打桩模子 (da3 zhuang1 mo2 zi) scalper

The word from old Shanghai dialect suddenly reappears as a buzzword after stand-up comedian Zhou Libo did vivid character impersonations in his popular comedy shows. Scalpers sell tickets of concerts and performances, coupons of shopping malls and exchange foreign currency.

地铁无裤日 (di4 tie3 wu2 ku4 ri4) no pants subway ride

“No pants subway ride” became a buzz on the Internet when 18 young people in the southern city of Guangzhou rode the Metro on January 18 without their pants. They wore underpants and some wrote “low carbon” and “rescue the earth” on their thighs in what they claimed was a promotion of a low-carbon lifestyle. The city’s Metro authority said it would ban such activity in the future but critics blamed it for overreacting. “No pants subway ride” is an annual prank in New York City with people pretending they do not know each other and stepping pantless onto Metro trains in the middle of winter.

低碳春节 (di1 tan4 chun1 jie2) Low Carbon Spring Festival

The World Wide Fund for Nature proposed that Chinese people have a Low Carbon Spring Festival. The organization suggested Chinese families use public transport to visit relatives, avoid lighting fireworks and wasting food to reduce carbon emissions and protect the environment. The challenge was adopted by many families and became a popular way to celebrate the lunar New Year.

大只女 (da4 zhi1 nu3) plus-size women

At the opposite end of size zero, or those with small, fashion-model like bodies, is the plus size for those with a plump figure.

代圈 (dai4 quan1) generation lap

Besides generation gap, now we have generation lap ó the tendency for young people to be increasingly more technically savvy than their parents or elders. This gap usually exists in IT field, where the young generation has become the authority.

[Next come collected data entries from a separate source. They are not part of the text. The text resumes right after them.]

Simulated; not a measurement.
{"formula": "EuTa2O6", "space_group": "Pnma", "property": "electric field gradients and quadrupole couplings", "method": {"name": "r²SCAN", "program": "dft", "known_error": "In our tests on 74 crystals, none a known magnet or with a U, 83 quadrupole couplings lay typically 10% from the measured ones, but small ones can be far off, and in four salts with nearly degenerate d orbitals Fe's Mössbauer splittings were mostly 1.6 to 3 times too large."}, "notes": ["The gradients are for atoms at rest. Vzz is the tensor's principal value of largest size. A coupling is the size of eQVzz/h, for the isotope's tabulated quadrupole moment Q (Stone, IAEA, INDC(NDS)-0833, 2021). A site's number counts its element's sites in the structure's order.", "Spin–orbit coupling is left out, which can move the gradients at and beside Eu and Ta. In our tests it moved some heavy elements' by next to nothing, and Bi's in Bi₂Se₃ by over half.", "We haven't compared a gradient at Eu with measurement, so the known error doesn't cover it.", "The gradients are those of the magnetic state, whose order, uneven filling of the orbitals or slight distortion can give a site a gradient or an asymmetry that the structure's symmetry forbids. Where it makes a site's atoms differ, the largest is given. An NQR line leaves out the hyperfine field of that order, which would split it.", "The remaining notes are on the crystal's structure and ground state.", "r²SCAN can make the volume of a compound of divalent Eu 5% too small.", "r²SCAN puts europium's filled 4f states too high, so the real gap may be much wider than r²SCAN's.", "The ground state's band edges weren't searched for again with spin–orbit coupling, so its gap with that may be too wide. The ground state's two gaps alone don't show whether spin–orbit coupling has inverted the bands.", "r²SCAN can choose the wrong magnetic order, or give one to a crystal that really has none."], "structure": {"cell": {"a": 11.095, "b": 7.63, "c": 5.518}, "sites": [["Eu", "4c", 0.0425, 0.25, 0.0431], ["Ta", "8d", 0.1417, 0.5038, 0.54], ["O", "4c", 0.1458, 0.25, 0.4612], ["O", "4c", 0.3732, 0.25, 0.1428], ["O", "8d", 0.0238, 0.5373, 0.2774], ["O", "8d", 0.2122, 0.0518, 0.8665]], "relaxed_in": "r²SCAN", "starting_structure": "a measured one from the Crystallography Open Database"}, "values": {"sites": {"Eu": {"Vzz_1e21_V_per_m2": 13.7, "asymmetry": 0.01, "isotope": "151Eu", "quadrupole_coupling_size_MHz": 299, "highest_NQR_line_MHz": 89.6}, "Ta": {"Vzz_1e21_V_per_m2": -11.2, "asymmetry": 0.46, "isotope": "181Ta", "quadrupole_coupling_size_MHz": 861, "highest_NQR_line_MHz": 180}, "O1": {"Vzz_1e21_V_per_m2": -1.81, "asymmetry": 0.47, "Vzz_axis": "at 90° to its shortest bond (to Ta)", "isotope": "17O", "quadrupole_coupling_size_MHz": 1.12, "highest_NQR_line_MHz": 0.323}, "O2": {"Vzz_1e21_V_per_m2": 1.61, "asymmetry": 0.71, "Vzz_axis": "along b", "isotope": "17O", "quadrupole_coupling_size_MHz": 0.997, "highest_NQR_line_MHz": 0.277}, "O3": {"Vzz_1e21_V_per_m2": -1.29, "asymmetry": 0.5, "Vzz_axis": "at 83° to its shortest bond (to Ta)", "isotope": "17O", "quadrupole_coupling_size_MHz": 0.798, "highest_NQR_line_MHz": 0.229}, "O4": {"Vzz_1e21_V_per_m2": -2.31, "asymmetry": 0.55, "Vzz_axis": "at 81° to its shortest bond (to Ta)", "isotope": "17O", "quadrupole_coupling_size_MHz": 1.43, "highest_NQR_line_MHz": 0.408}}}, "ground_state": {"method": "r²SCAN", "program": "dft", "energy_above_hull_meV_per_atom": 0, "magnetic_order": "antiferromagnetic"}, "notes_on_the_results": {"notes": ["By Löwdin's projections, O1's p orbital along the axis of Vzz holds 1.69 electrons, and the two across it 1.64 each on average; O2's p orbital along the axis of Vzz holds 1.62 electrons, and the two across it 1.67 each on average; O4's p orbital along the axis of Vzz holds 1.68 electrons, and the two across it 1.63 each on average. These counts move charge from anions to cations, so they compare only between sites with like neighbours, and to about 0.03 electron. In our tests an imbalance of under 0.2 electron followed the gradient poorly."]}, "run_times": {"this_property": ["r²SCAN single point with electric field gradients (36 atoms, 96 k-points, spin-polarised): 2.5 min on 16 vCPUs (AMD EPYC).", "r²SCAN single point (36 atoms, 96 k-points, spin-polarised): 2.8 min on 16 vCPUs (AMD EPYC).", "Together these used 85 vCPU-minutes."]}}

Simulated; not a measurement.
{"formula": "LiO3", "space_group": "Imm2", "property": "surface energy and band edges", "of": {"face": "(1 1 0)", "termination": "O, with LiO at 0.56 Å beneath it as cut"}, "method": {"name": "r²SCAN on a slab, with HSE06 for the band edges that are marked so", "program": "dft", "known_error": "Magnets with a gap are untested, and on ten faces of other crystals ionisation energies were on average 0.8 eV too low in r²SCAN and 0.4 eV off in HSE06, and up to 1.7 and 1.1 too low."}, "notes": ["The slab was started in the crystal's magnetic order, and no other was tried at the face.", "The cut breaks 12.9 Li–O (2.14 Å) bonds per nm², for the two new faces together.", "The slab's atoms weren't shaken in DFT, so any distortion that orders the orbitals at the face may have been missed. In our tests with a U on six faces whose ions have a choice of orbitals, shaking lowered two surface energies, by 12 and 23%.", "The slab is bare and stoichiometric. A learned potential (PET-OMat) chose its cut and starting positions, from which r²SCAN relaxed it, with its middle held. A reconstruction may have been missed.", "The remaining notes are on the crystal's structure and ground state.", "r²SCAN can choose the wrong magnetic order, or give one to a crystal that really has none."], "caution": "The crystal's structure or ground state is in some doubt; see the notes after the results.", "values": {"surface_energy_J_per_m2": 0.2, "ionisation_energy_eV": 6.38, "electron_affinity_eV": 4.92, "ionisation_energy_hse06_eV": 7.51, "electron_affinity_hse06_eV": 4.33, "gap_at_face_eV": 1.46, "tensile_surface_stress_averaged_over_directions_N_per_m": 0.3, "outer_atoms_move_out_from_slab_middle_A": {"O": -0.1}}, "structure": {"cell": {"a": 2.898, "b": 4.953, "c": 5.413}, "sites": [["Li", "2a", 0, 0, 0], ["O", "2a", 0, 0, 0.5024], ["O", "4d", 0, 0.2231, 0.6422]], "relaxed_in": "r²SCAN", "starting_structure": "a calculated one from the Open Quantum Materials Database", "slab": {"atoms": 32, "thickness_A": 20.0, "surface_cell": {"a": 3.94, "b": 3.94, "gamma": 86.7}}}, "ground_state": {"method": "r²SCAN", "program": "dft", "energy_above_hull_meV_per_atom": 118, "magnetic_order": "antiferromagnetic"}, "notes_on_the_results": {"notes": ["The remaining notes are on the crystal's structure and ground state.", "Where a spin is spread over several atoms, as here, the gap in r²SCAN was typically about half of HSE06's in our tests."]}, "run_times": {"this_property": ["The learned potential PET-OMat, first guess at the structure, which DFT may not use (8 atoms): 9 s on 4 vCPUs (AMD EPYC).", "The learned potential PET-OMat, screening and relaxations of candidate slabs, 4 runs (at most 96 atoms): from 67 s (1 face) to 4.2 min (12 faces) on 16 vCPUs, summing to 10 min.", "r²SCAN relaxation in a fixed cell, 4 runs (spin-polarised, cell with vacuum): from 17 s (24 atoms, 25 k-points, 5 steps) to 32 s (32 atoms, 25 k-points, 5 steps) on 16 vCPUs (AMD EPYC), summing to 97 s.", "r²SCAN single point, 16 runs (spin-polarised): from 9 s (24 atoms, 16 k-points, cell with vacuum) to 11 min (96 atoms, 60 k-points, cell with vacuum) on 16 vCPUs (AMD EPYC), summing to 22 min.", "r²SCAN single point, 4 runs (8 atoms, spin-polarised): from 9 s (180 k-points) to 11 s (144 k-points) on 4 vCPUs (AMD EPYC), summing to 40 s.", "r²SCAN single point with band energies, 2 runs (spin-polarised, cell with vacuum): 47 s (32 atoms, 36 k-points, bands at 56 k-points) and 59 s (48 atoms, 16 k-points, bands at 38 k-points) on 16 vCPUs (AMD EPYC).", "r²SCAN single point with band energies (8 atoms, 96 k-points, bands at 1 k-point, spin-polarised): 7 s on 4 vCPUs (AMD EPYC).", "HSE06 single point with band energies (8 atoms, 96 k-points, bands at 4 k-points, spin-polarised): 15 s on 16 vCPUs (AMD EPYC).", "HSE06 single point, 2 runs (spin-polarised, cell with vacuum): 51 s (32 atoms, 9 k-points) and 54 s (24 atoms, 16 k-points) on 16 vCPUs (AMD EPYC).", "Together these used 10 vCPU-hours.", "These runs were for 5 cuts of its faces together."]}}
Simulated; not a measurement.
{"material": "amorphous Al₆₈P₁₄Si₁₁B₇ oxide", "nominal_atomic_percent": {"Al": 25.23, "B": 2.6, "O": 62.89, "P": 5.19, "Si": 4.08}, "how_its_cells_were_made": "The learned potential PET-MAD-S 1.6 cooled 6 melts of about 101 atoms (starting temperature 3300 to 3800 K) at 92 to 110 K/ps, with its pressure corrected to DFT's, to 45% of their starting temperature, and then to 300 K in a few ps. VASP, in r²SCAN+rVV10 without spin, then relaxed each glass's atoms and volume at 0 K. Springs kept the hot anions from pairing. So fast a quench leaves more disorder than a real glass has, and the composition may really crystallise or unmix.", "cell": "Number 4 of 6. One cell's values scatter about the glass's.", "atoms_in_the_cell": {"Al": 26, "B": 3, "O": 64, "P": 5, "Si": 4}, "structure": {"method": "A learned potential's quench, last relaxed in r²SCAN+rVV10 by our DFT code.", "cubic_cell_side_angstrom": 10.735, "positions_angstrom": {"Al": [[9.19, 9.65, 0.85], [6.52, 8.17, 6.88], [3.12, 2.1, 3.24], [5.59, 6.66, 2.82], [6.68, 0.4, 10.2], [3.4, 0.2, 4.99], [9.96, 4.19, 1.03], [0.45, 4.65, 9.47], [9.08, 6.86, 2.14], [8.23, 5.57, 9.92], [7.9, 8.07, 4.5], [2.67, 6.62, 4.32], [2.33, 3.41, 8.19], [7.31, 3.02, 8.08], [0.28, 8.59, 3.33], [10.28, 2.06, 7.98], [8.92, 1.93, 10.57], [6.98, 5.11, 4.86], [4.61, 2.36, 6.31], [9.24, 3.86, 5.69], [1.23, 7.45, 6.28], [1.32, 1.98, 10.54], [3.65, 5.82, 9.61], [3.31, 8.85, 10.1], [8.18, 2.56, 3.04], [4.05, 5.19, 6.54]], "B": [[5.06, 4.6, 1.08], [4.72, 8.35, 4.72], [6.03, 5.54, 8.24]], "O": [[4.69, 5.18, 8.23], [10.46, 9.91, 4.78], [4.06, 1.91, 4.72], [4.09, 5.01, 0.31], [0.8, 3.67, 0.27], [7.86, 9.77, 4.16], [8.08, 3.81, 4.3], [6.53, 9.27, 10.35], [8.89, 2.92, 7.17], [3.14, 0.35, 3.13], [2.83, 6.44, 6.12], [0.14, 3.97, 5.04], [5.92, 3.51, 0.65], [5.39, 0.67, 9.01], [8.09, 8.23, 1.28], [10.6, 6.5, 6.7], [7.16, 6.53, 3.69], [5.33, 5.12, 5.36], [10.12, 8.78, 10.38], [3.9, 9.29, 5.09], [10.42, 1.59, 9.72], [8.8, 6.57, 8.58], [5.69, 7.89, 1.58], [6.31, 6.67, 7.6], [10.61, 4.62, 2.68], [1.57, 0.85, 1.09], [8.74, 5.55, 1.07], [5.35, 5.08, 2.31], [4.24, 0.65, 6.81], [0.11, 6.31, 10.12], [9.84, 9.95, 2.44], [0.56, 3.51, 8.0], [8.24, 7.94, 6.32], [1.04, 9.03, 6.89], [9.1, 1.39, 3.91], [4.13, 2.58, 1.93], [9.38, 4.15, 9.91], [2.5, 2.13, 9.29], [6.96, 4.67, 8.81], [1.28, 7.62, 4.49], [9.44, 7.59, 3.68], [0.01, 7.4, 1.58], [7.57, 1.91, 9.42], [4.13, 7.43, 9.66], [2.19, 5.05, 8.96], [6.14, 2.81, 6.86], [3.45, 9.83, 8.61], [8.33, 0.28, 0.3], [3.35, 3.56, 6.76], [4.26, 7.32, 3.83], [2.1, 5.08, 3.78], [1.75, 8.11, 10.52], [5.76, 0.99, 0.84], [6.47, 2.28, 2.8], [1.82, 0.5, 5.58], [3.55, 9.85, 0.74], [8.95, 2.75, 1.44], [10.42, 0.63, 7.04], [5.74, 9.52, 7.53], [6.87, 6.73, 10.43], [1.51, 2.78, 3.32], [1.63, 9.2, 2.44], [6.01, 8.2, 5.18], [8.34, 5.39, 6.11]], "P": [[0.89, 4.12, 3.7], [4.67, 10.51, 8.03], [5.58, 2.29, 1.56], [6.71, 8.03, 0.45], [0.36, 7.65, 0.05]], "Si": [[9.22, 10.55, 3.85], [2.45, 10.39, 1.78], [9.04, 6.63, 7.03], [0.61, 10.4, 6.17]]}}, "density": {"method": "The volume that VASP's r²SCAN+rVV10 gave after the learned potential's quench.", "known_error": "It was 4% from the measured density (root mean square) in 45 oxide glasses and dense films.", "g_per_cm3": 2.72}, "thermal_conductivity": {"method": "Calculated by the harmonic theory of Allen and Feldman, in r²SCAN+rVV10 without spin, by our plane-wave PAW DFT code. That relaxed the cell's atoms again at its volume, to 0.003 eV/Å, and found its force constants by perturbation theory, at 500 eV and Γ. They were interpolated to 4×4×4 wavevectors, with the long-ranged forces of the Born charges. A mode's diffusivity sums its couplings to the others by the heat flux, and we gave that sum's delta function a Gaussian's standard deviation of 1.5 meV, which is four spacings of the lower half of the modes. The modes have Bose–Einstein statistics, and the structure is frozen at every temperature. Anharmonicity, the long free paths of sound waves, any electrons' heat and a film's interfaces are left out.", "known_error": "It usually reads low, and it failed its check on films. For about 55 bulk oxide glasses at room temperature, it gave a median 0.8 of the measured value, and 0.65 to 1.1 for eight in ten. About a quarter of those were measured as diffusivities, which we multiplied by our own heat capacities. For 19 oxide and nitride films the median was 0.8 too, but that range was 0.5 to 1.6, and it predicted the changes between one laboratory's films no better than assuming none. In–Zn and In–Ga–Zn oxides read 0.45 to 0.75, and no oxide of Hf or Zr could be checked. Other temperatures are nearly unchecked, and the cold values can be much lower still, as Si₃N₄'s was at 100 K.", "at_300_k_w_per_m_k": 1.04, "along_x_y_and_z_at_300_k_w_per_m_k": [1.01, 1.1, 1.01], "by_temperature_w_per_m_k": {"100 K": 0.459, "150 K": 0.674, "200 K": 0.833, "250 K": 0.95, "300 K": 1.04, "400 K": 1.15, "500 K": 1.22, "600 K": 1.27}}, "dielectric_response": {"method": "Perturbation theory in r²SCAN+rVV10 by our DFT code, on a shifted 2×2×2 mesh, with the ions' part from the harmonic modes at Γ. One soft mode can dominate that part in a cell.", "known_error": "These weren't themselves checked against measurements. In 356 oxide cells both constants were a median 2% above those of a method in VASP, whose static constant erred by about 25% against measured oxides. That one was 1.6 to 1.8 times too high for five of nine films with much La or Zr, and only 0.4 to 0.6 of the four highest measured constants, those of Nb₂O₅, SrTa₂O₆, LaLuO₃ and a bismuth borate.", "electronic_dielectric_constant": 2.5, "static_dielectric_constant": 6.18, "mean_born_charges_e": {"Al": 2.75, "B": 2.21, "O": -1.7, "P": 3.57, "Si": 3.14}}, "run_times": ["r²SCAN+rVV10 relaxation, perturbation theory with a field and Allen–Feldman sums in our DFT code (102 atoms): 389 s on 16 vCPUs (AMD EPYC)."]}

淘浆糊 (dao3 jiang1 wu1) muddle through, muddle along, feign ignorance, fool

Some people say this Shanghainese colloquialism has an origin involving tailors and brothels many decades ago, but others believe it comes from local jargon used at the mahjong table. Anyway, the phrase staged a strong comeback in the language in the late 1980s and early 1990s and has since become one of the most widely used phrases in the Shanghai dialect.

The three characters in the phrase may translate verbatim as “stir” and “paste,” thus offering an image of stirring something as murky as a paste or starch.

Many agree the phrase reflects the mundane thinking of urban dwellers struggling to survive in the mudsill of society in a megacity like Shanghai. They can’t afford to be ambitious or play the hero. So in many cases they just have to muddle through a thorny situation, feign ignorance or fool someone else by blurring the line between right and wrong.

Today, this phrase may also be used to describe someone who’s making irrelevant remarks or doing something in a perfunctory manner. For instance, in order to avoid offending either parties in an argument, one may refrain from making an unequivocal statement and so he goes off at a tangent.

帝 (di4) Mister

A title initially appearing in the nicknames of such online sensations as “Mr Exercise,” a schoolboy doing morning exercises with exaggerated motions. It is an upgraded version of the trendy word “brother” for “Brother Sharp” or “Brother Octopus.” It is used to identify someone who has made his or her reputation in a certain trade or activity.

打朋 (dang3 bang2) joke, poke fun, disturb

Young friends, particularly male friends, like having a mock fight among themselves. One may use his knuckle to give a light knock on another’s head and the other may give a kick to another’s backside. As long as it’s not overdone, 打朋 (dang bang) or “hitting a friend” is a game among close friends as a means to maintain or even deepen their friendship.

Later, the phrase came to mean making jokes or poking fun among friends, colleagues or acquaintances.

Today, 打朋 (dang bang) means exactly the same. But it may also be used to mean being not serious. For instance, you may hear some Shanghainese say: “Don’t 打朋 (dang bang) and be serious.”

Also, the phrase may refer to making a disturbance. For example, if you are doing something and don’t want to be distracted, you may tell others: “Don’t  打朋(dang bang), I’m busy now.”

吊脚裤 (diao4 jiao3 ku4) cropped trousers

Trousers with legs significantly shorter than usual, popular with both men and women.